Outside of a brief reunion in 1983, Chick Corea (keys), Al Di Meola (guitar), Stanley Clarke (bass) and Lenny White (drums) haven't played together since 1977. Each has made an indelible mark on jazz (and a few other genres) in the intervening years but there's never been anything quite like the bubbling, irresistible, even volatile chemistry they shared together for a few short, ridiculously creative years.
"A lot of times you do things, whether or not they come out good or bad, and you don't get an opportunity to revisit them. Let's say you made a mistake and you say, 'Oh well, I gotta chalk that up.' Or you did something and you had a great time but it becomes memories. To get the opportunity to revisit those sorts of situations is kind of special," says White. "To go back and look at this music for a second time, in a new time and new space, is pretty special."
At the time of their inception, there was considerable controversy in the jazz world over the hybrid they'd created. Founded in 1972 by Corea and Clarke, the lineup went through some changes before settling into what most regard as the classic RTF quartet that's reassembled today. Each of these gifted musicians – Airto Moreira, Joe Farrell, Bill Connors and Steve Gadd are alumni – offered pieces of the puzzle along the way. Bringing in scraps of what they'd heard in Hendrix and Santana, as well as harnessed noise, Sibelius' modal implications and myriad other random threads, Return To Forever helped birth a new sub-genre: jazz fusion.
"The jazz police stuck us up.
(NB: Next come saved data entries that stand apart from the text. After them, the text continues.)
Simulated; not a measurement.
{"formula": "CoAl2Cl8", "space_group": "C2/c", "property": "Bader charges", "method": {"name": "r²SCAN+U+rVV10 (U = 2.3 eV on Co), with Bader's analysis of the density", "program": "our DFT code", "known_error": "In our tests on over 100 crystals, our DFT code's and VASP's mean charges of an element differed by 0.01 e in the median, and by about 0.3 e at most, in perchlorates, where our DFT code's match a calculation with all the electrons."}, "notes": ["Sites are numbered by element in the order of the structure's list, and are given only where an element's atoms differ by 0.05 e or more.", "A Bader charge is not an oxidation state: in a salt it's usually smaller, and in an alloy it also counts how the atoms share the space.", "Our own script averages the atoms' charges, and gives any maximum of the density on a bond between two like atoms of a non-metal or metalloid to those atoms.", "The remaining notes are on the crystal's structure and ground state.", "In our tests on five chlorides and bromides, the gap in r²SCAN with a U was up to 1.5 eV too narrow.", "r²SCAN+U+rVV10 can choose the wrong magnetic order, or give one to a crystal that really has none."], "caution": "The crystal's structure or ground state is in some doubt; see the notes after the results.", "values": {"mean_charges_e": {"Co": 1.28, "Al": 2.46, "Cl": -0.77}, "charges_of_unlike_sites_e": {"Cl1": -0.77, "Cl2": -0.77, "Cl3": -0.76, "Cl4": -0.81}, "mean_basin_volumes_Å3": {"Co": 10.6, "Al": 4.6, "Cl": 31.5}}, "structure": {"cell": {"a": 16.837, "b": 7.454, "c": 11.563, "beta": 131.39}, "sites": [["Co", "4e", 0, -0.0076, 0.25], ["Al", "8f", 0.089, 0.2528, 0.5347], ["Cl", "8f", 0.0698, 0.2318, 0.1895], ["Cl", "8f", 0.0863, 0.2475, 0.7197], ["Cl", "8f", 0.1556, 0.0084, 0.5254], ["Cl", "8f", 0.1667, 0.4863, 0.5554]], "relaxed_in": "r²SCAN+U+rVV10 (U = 2.3 eV on Co)", "starting_structure": "a calculated one from the Materials Project"}, "ground_state": {"method": "r²SCAN+U+rVV10", "program": "our DFT code", "energy_above_hull_meV_per_atom": 28, "magnetic_order": "antiferromagnetic", "kind_of_order_is_decided_in_this_method": false}, "notes_on_the_results": {"notes": ["The remaining notes are on the crystal's structure and ground state.", "The magnetic order is undecided, since the lowest states are too close to rank with confidence."]}, "run_times": {"this_property": ["Our DFT code, r²SCAN+U+rVV10 single point with Bader charges (22 atoms, 75 k-points, spin-polarised): 81 s on 16 vCPUs (AMD EPYC)."]}}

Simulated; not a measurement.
{"formula": "LaAl2Ge2", "space_group": "P-3m1", "property": "vacancy", "of": {"defect": "La vacancy", "charge": 0}, "method": {"name": "r²SCAN supercell, relaxed in a fixed cell", "program": "dft", "known_error": "In 25 pure metals the vacancy's energy was 0.3 eV from the measured one on average and up to 1.1 eV off; no alloy or metallic compound was checked, and of magnetic compounds only two oxides, whose O vacancies were 0.3 and 0.9 eV too high."}, "notes": ["It is in a supercell of 50 atoms that repeats every 10.3 Å.", "Its cell was run without spin, so no moment was looked for.", "In the compound the chemical potential of La is at most its element's, and wherever it is lower, the vacancy costs less by as much."], "values": {"formation_energy_with_its_atom_put_in_its_element_eV": 2.82, "the_same_with_no_atom_moved_eV": 2.93, "element_as": "double hcp La (space group P6_3/mmc)", "change_of_net_moment_muB": null}, "structure": {"cell": {"a": 4.285, "c": 7.07}, "sites": [["La", "1a", 0, 0, 0], ["Al", "2d", "1/3", "2/3", 0.3644], ["Ge", "2d", "1/3", "2/3", 0.7271]], "relaxed_in": "r²SCAN", "starting_structure": "a measured one from the Crystallography Open Database"}, "ground_state": {"method": "r²SCAN", "program": "dft", "energy_above_hull_meV_per_atom": 0, "magnetic_order": "none"}, "notes_on_the_results": {"notes": ["Relaxing moves the nearest atoms: 6 Ge by 0.05 Å inwards; 6 Al by 0.04 Å inwards.", "A learned potential (PET-OMat) gave DFT its first guess, and found no other low minimum by pushing the atoms around this vacancy."]}, "run_times": {"this_property": ["The learned potential PET-OMat, relaxations of a supercell with a vacancy (49 atoms, 1 defect position): 20 s on 16 vCPUs (Intel Xeon).", "r²SCAN relaxation in a fixed cell, 2 runs (18 k-points, 4 steps): 17 s (50 atoms) and 19 s (49 atoms) on 16 vCPUs (AMD EPYC).", "r²SCAN single point, 3 runs: from 17 s (49 atoms, 18 k-points) to 2.1 min (49 atoms, 144 k-points) on 16 vCPUs (AMD EPYC), summing to 2.7 min.", "r²SCAN single point (5 atoms, 180 k-points): 9 s on 4 vCPUs (AMD EPYC).", "Together these used 59 vCPU-minutes.", "Its runs, timed or not, include those on the perfect crystal, but not any shared ones behind its element's energy."]}}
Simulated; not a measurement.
{"formula": "AgCuGaF6", "space_group": "C2/c", "property": "band gap and magnetic moments under pressure", "method": {"name": "r²SCAN, from cells of slightly less and more volume with the shape and atoms relaxed, at 0 K", "program": "dft", "known_error": "In our tests of r²SCAN on nine mostly stiff crystals without moments, the gap's dE/d ln V was on average 1.0 eV from the measured one and its dE/dP 7 meV per GPa, though a soft crystal's error per GPa can be many times that, and those tests say nothing of a magnet's slopes."}, "notes": ["The remaining notes are on the crystal's structure and ground state.", "r²SCAN can choose the wrong magnetic order, or give one to a crystal that really has none."], "caution": "The crystal's structure or ground state is in some doubt; see the notes after the results.", "values": {"gap_slope_with_pressure_meV_per_GPa": -72.3, "gap_slope_with_log_volume_eV": 3.25, "least_direct_gap_slope_with_log_volume_eV": 3.19, "log_moment_slope_with_log_volume": 0.23, "hydrostatic_bulk_modulus_GPa": 45.0}, "structure": {"cell": {"a": 5.409, "b": 8.794, "c": 10.287, "beta": 91.47}, "sites": [["Ag", "4a", 0, 0, 0], ["Cu", "4e", 0, 0.3309, 0.25], ["Ga", "4e", 0, 0.6686, 0.25], ["F", "8f", 0.1244, 0.4998, 0.8519], ["F", "8f", 0.151, 0.193, 0.8623], ["F", "8f", 0.1947, 0.1785, 0.3428]], "relaxed_in": "r²SCAN", "starting_structure": "a calculated one from the Alexandria database"}, "ground_state": {"method": "r²SCAN", "program": "dft", "energy_above_hull_meV_per_atom": 34, "band_gap_eV": 0.91, "magnetic_order": "antiferromagnetic", "kind_of_order_is_decided_in_this_method": false}, "notes_on_the_results": {"notes": ["With 2% less and more volume (steps of 0.02 in ln V), and the shape and atoms relaxed, in the same magnetic order, the pressure changes by +0.96 and −0.84 GPa, which is a bulk modulus of 45.0 GPa. Each 1% of volume changes a by 0.16%, b by 0.02% and c by 0.81%, and the angles too.", "The r²SCAN gap changes by −62 meV when squeezed and by +68 meV when stretched, so dE/d ln V is 3.25 eV and dE/dP is −72.3 meV per GPa.", "The least direct gap changes by −62 meV when squeezed and by +66 meV when stretched, so its dE/d ln V is 3.19 eV and its dE/dP is −70.9 meV per GPa.", "The integral of the spin density's size, which is 0.12 μB per atom, changes by −0.48% when squeezed and by +0.43% when stretched, so d ln m/d ln V is 0.23.", "The remaining notes are on the crystal's structure and ground state.", "The crystal's relaxation began in space group P-31c with 18 atoms in the primitive cell, and didn't keep that symmetry.", "The magnetic order is undecided, since the lowest states are too close to rank with confidence.", "The gap depends on the order: in r²SCAN and on the same k-points, another state, with a net moment of 1.0 μB per formula unit, has a gap that is 0.08 eV narrower.", "Against the structure on which the magnetic orders were first compared, the lowest one's relaxation strains the crystal by up to 4.0% and shifts atoms by up to 0.14 Å.", "Without a U, the gap in r²SCAN of a compound with moments on an open d shell can be several times too narrow."]}, "run_times": {"this_property": ["r²SCAN relaxation in a fixed cell, 7 runs (36 atoms, 90 k-points, spin-polarised): from 2.2 min (1 step) to 5.5 min (6 steps) on 16 vCPUs (AMD EPYC), summing to 30 min.", "r²SCAN single point, 3 runs (18 atoms, 180 k-points, spin-polarised): 21 to 30 s each on 16 vCPUs (AMD EPYC), summing to 81 s.", "r²SCAN single point with band energies, 3 runs (18 atoms, 180 k-points, spin-polarised): from 29 s to 41 s (both of those: bands at 57 k-points) on 16 vCPUs (AMD EPYC), summing to 1.8 min.", "Together these used 8.8 vCPU-hours."]}}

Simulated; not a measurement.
{"formula": "SrTa2O6", "space_group": "Pnma", "property": "a calculation that gave no result", "of": "relaxed structure and ground state", "method": {"name": "LAK", "program": "VASP 6.6.1", "in_general": "The crystal is relaxed with density functional theory in VASP, a plane-wave PAW code, using LAK, a meta-GGA functional, with spin. DFT starts from a learned potential's guess (PET-MAD or PET-OMat) where that lies near the starting structure, and from the starting structure too where the guess goes far. A few collinear magnetic orders are tried wherever a moment survives, and the relaxation keeps the starting symmetry unless such an order lowers it. All this is at 0 K, for perfectly ordered crystals, without zero-point energy, spin–orbit coupling, a Hubbard U or long-range dispersion forces. VASP gives the energies, forces and stresses, and our own optimiser moves the atoms and the cell, with the stress corrected for the finite cutoff."}, "notes": ["Its times may leave out other runs that it had begun."], "structure": {"relaxed_in": null, "starting_structure": "a measured one from the Crystallography Open Database", "before_relaxation": {"space_group": "Pnma", "cell": {"a": 11.013, "b": 7.632, "c": 5.621}, "sites": [["Sr", "4c", 0.0387, 0.25, 0.0377], ["Ta", "8d", 0.1426, 0.5042, 0.5362], ["O", "4c", 0.143, 0.25, 0.469], ["O", "4c", 0.371, 0.25, 0.141], ["O", "8d", 0.025, 0.533, 0.28], ["O", "8d", 0.215, 0.049, 0.859]]}}, "notes_on_the_results": {"notes": ["The electrons did not reach self-consistency."]}, "run_times": {"this_calculation": ["The learned potential PET-MAD, first guess at the structure, which DFT may not use (36 atoms): 10 s on 4 vCPUs (AMD EPYC).", "VASP, LAK single point, with its SCF unconverged, 2 runs (36 atoms, 12 k-points, spin-polarised, light settings): 50 min each on 4 vCPUs (AMD EPYC).", "VASP, check of an input that wasn't run, unfinished: 2 s on 4 vCPUs (AMD EPYC).", "Together these used 6.7 vCPU-hours."]}}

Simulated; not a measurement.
{"formula": "Ni3Al", "space_group": "Pm-3m", "property": "the elastic constants, and the bulk, shear and Young's moduli", "method": {"name": "small strains, starting from the crystal as relaxed in revTPSS", "program": "VASP 6.6.1", "run_in": "revTPSS", "as_run": ["VASP strained the relaxed crystal, in revTPSS."], "in_general": "The cell is strained slightly along each independent direction, its atoms are relaxed, and the elastic constants are read from the stresses, in the ground state's own method and magnetic order. The moduli are Hill's means for a dense polycrystal at 0 K. They say how a perfect crystal gives at first, and nothing of when it yields or breaks. Our DFT code, VASP or ABINIT gives the forces and stresses, and our own scripts fit the constants to them. Outside our DFT code they also relax the atoms, and they correct VASP's stress for its cutoff."}, "notes": ["VASP strained the relaxed crystal, in revTPSS."], "caution": "Some of these results are doubtful; see the notes after them.", "structure": {"cell": {"a": 3.514}, "sites": [["Ni", "3c", 0, 0.5, 0.5], ["Al", "1a", 0, 0, 0]], "relaxed_in": "revTPSS", "starting_structure": "a calculated one from the Materials Project"}, "values": {"bulk_modulus_in_GPa": null, "shear_modulus_in_GPa": null, "Young's_modulus_in_GPa": null}, "notes_on_the_results": {"notes": ["Stiffness: no reliable result. A strained cell lies 3.7 meV per atom lower than it would if its stress were linear in the strain, so the stresses give no reliable elastic constants. That can happen where a strain lets an open shell's orbitals or spins settle into another state, or where the crystal is near an instability.", "A linear fit to the stresses all the same gives, in GPa, C₁₁ = 288, C₁₂ = 173, C₄₄ = 159 (atoms relaxed under strains of about 2%). Hill's mean of those gives a bulk modulus of 211 GPa and a shear modulus of 106 GPa. These numbers may be far off, and don't count as results."]}, "run_times": {"this_calculation": ["The learned potential PET-OMat, finite-difference Hessian to precondition DFT's relaxation, 3 runs (4 atoms): 1 s each on 4 vCPUs (AMD EPYC), summing to 3 s.", "VASP, revTPSS relaxation in a fixed cell for the elastic constants, 2 runs (4 atoms, 21×21×21 k-mesh, spin-polarised, 1 step): 16 to 17 min each on 32 vCPUs (AMD EPYC).", "VASP, revTPSS relaxation in a fixed cell for the elastic constants (4 atoms, 21×21×21 k-mesh, spin-polarised, 1 step): 4.0 min on 16 vCPUs (AMD EPYC).", "Together these used 18 vCPU-hours."]}}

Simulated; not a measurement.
{"formula": "K3YAc2O6", "space_group": "C2/m", "property": "Bader charges", "method": {"name": "r²SCAN, with Bader's analysis of the density", "program": "our DFT code", "known_error": "In our tests on over 100 crystals, our DFT code's and VASP's mean charges of an element differed by 0.01 e in the median, and by about 0.3 e at most, in perchlorates, where our DFT code's match a calculation with all the electrons."}, "notes": ["A Bader charge is not an oxidation state: in a salt it's usually smaller, and in an alloy it also counts how the atoms share the space.", "Our own script averages the atoms' charges, and gives any maximum of the density on a bond between two like atoms of a non-metal or metalloid to those atoms.", "The values leave out spin–orbit coupling.", "The remaining notes are on the crystal's structure and ground state.", "The gap in r²SCAN is typically 20 to 30% too narrow, by our tests.", "With spin–orbit coupling a gap in r²SCAN is usually too narrow, so it needn't be nearer the real one than the gap without."], "values": {"mean_charges_e": {"K": 0.81, "Y": 2.17, "Ac": 2.16, "O": -1.49}, "mean_basin_volumes_Å3": {"K": 20.1, "Y": 13.1, "Ac": 22.5, "O": 17.7}}, "structure": {"cell": {"a": 6.438, "b": 11.169, "c": 6.601, "beta": 108.82}, "sites": [["K", "2a", 0, 0, 0], ["K", "4g", 0, 0.3414, 0], ["Y", "2d", 0, 0.5, 0.5], ["Ac", "4h", 0, 0.1671, 0.5], ["O", "4i", 0.2528, 0, 0.692], ["O", "8j", 0.2191, 0.345, 0.6938]], "relaxed_in": "r²SCAN", "starting_structure": "a calculated one from the Alexandria database"}, "ground_state": {"method": "r²SCAN", "program": "our DFT code", "energy_above_hull_meV_per_atom": 18, "magnetic_order": "none"}, "run_times": {"this_property": ["Our DFT code, r²SCAN single point with Bader charges (12 atoms, 192 k-points): 60 s on 4 vCPUs (Intel Xeon)."]}}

Even to this day when you look at the history of jazz, the jazz police still kind of cut this part out of the lineage. It is a different time now, and the climate is good for it because things have changed not for the better but the worse, in terms of what we did with instrumental music and really music in general," says White. "They've taken the human process of making music out. You go to see Justin Timberlake tour, to see Madonna tour, something like that, that's one thing and it's good for that, but what we're talking about is playing instrumental music that doesn't have singers, a light show and all that. There are maybe two generations that haven't seen much of this so there's a curiosity. Jam bands do this, so we're considered one of the forefathers of jam bands by some."
Return To Forever 2008 by Lynn Goldsmith
However, the stratospheric skill level and compositional acumen of Return To Forever is a rare, rare thing in the jam sphere. The fundamental solidity of every aspect of RTF is a huge part of why this music initially put the zap on people's heads – filling coliseums and selling unprecedented albums for an instrumental, ostensibly jazz band - and why it endures today.
"I believe that was the climate we emerged from. It was good and healthy competition. You had to be on your game. Everyone else around the genre was stepping up their game. We come from an era where you had to be able to play your instrument and make something happen. I think that's different now," White comments. "I always use Sean 'Puffy' Combs as my barometer. He had a very successful series on MTV called Making The Band, and nobody in the 'band' played an instrument! It was a boy band, a singing group, and no one played an instrument. That's what it's come to. Music is made by non-musicians."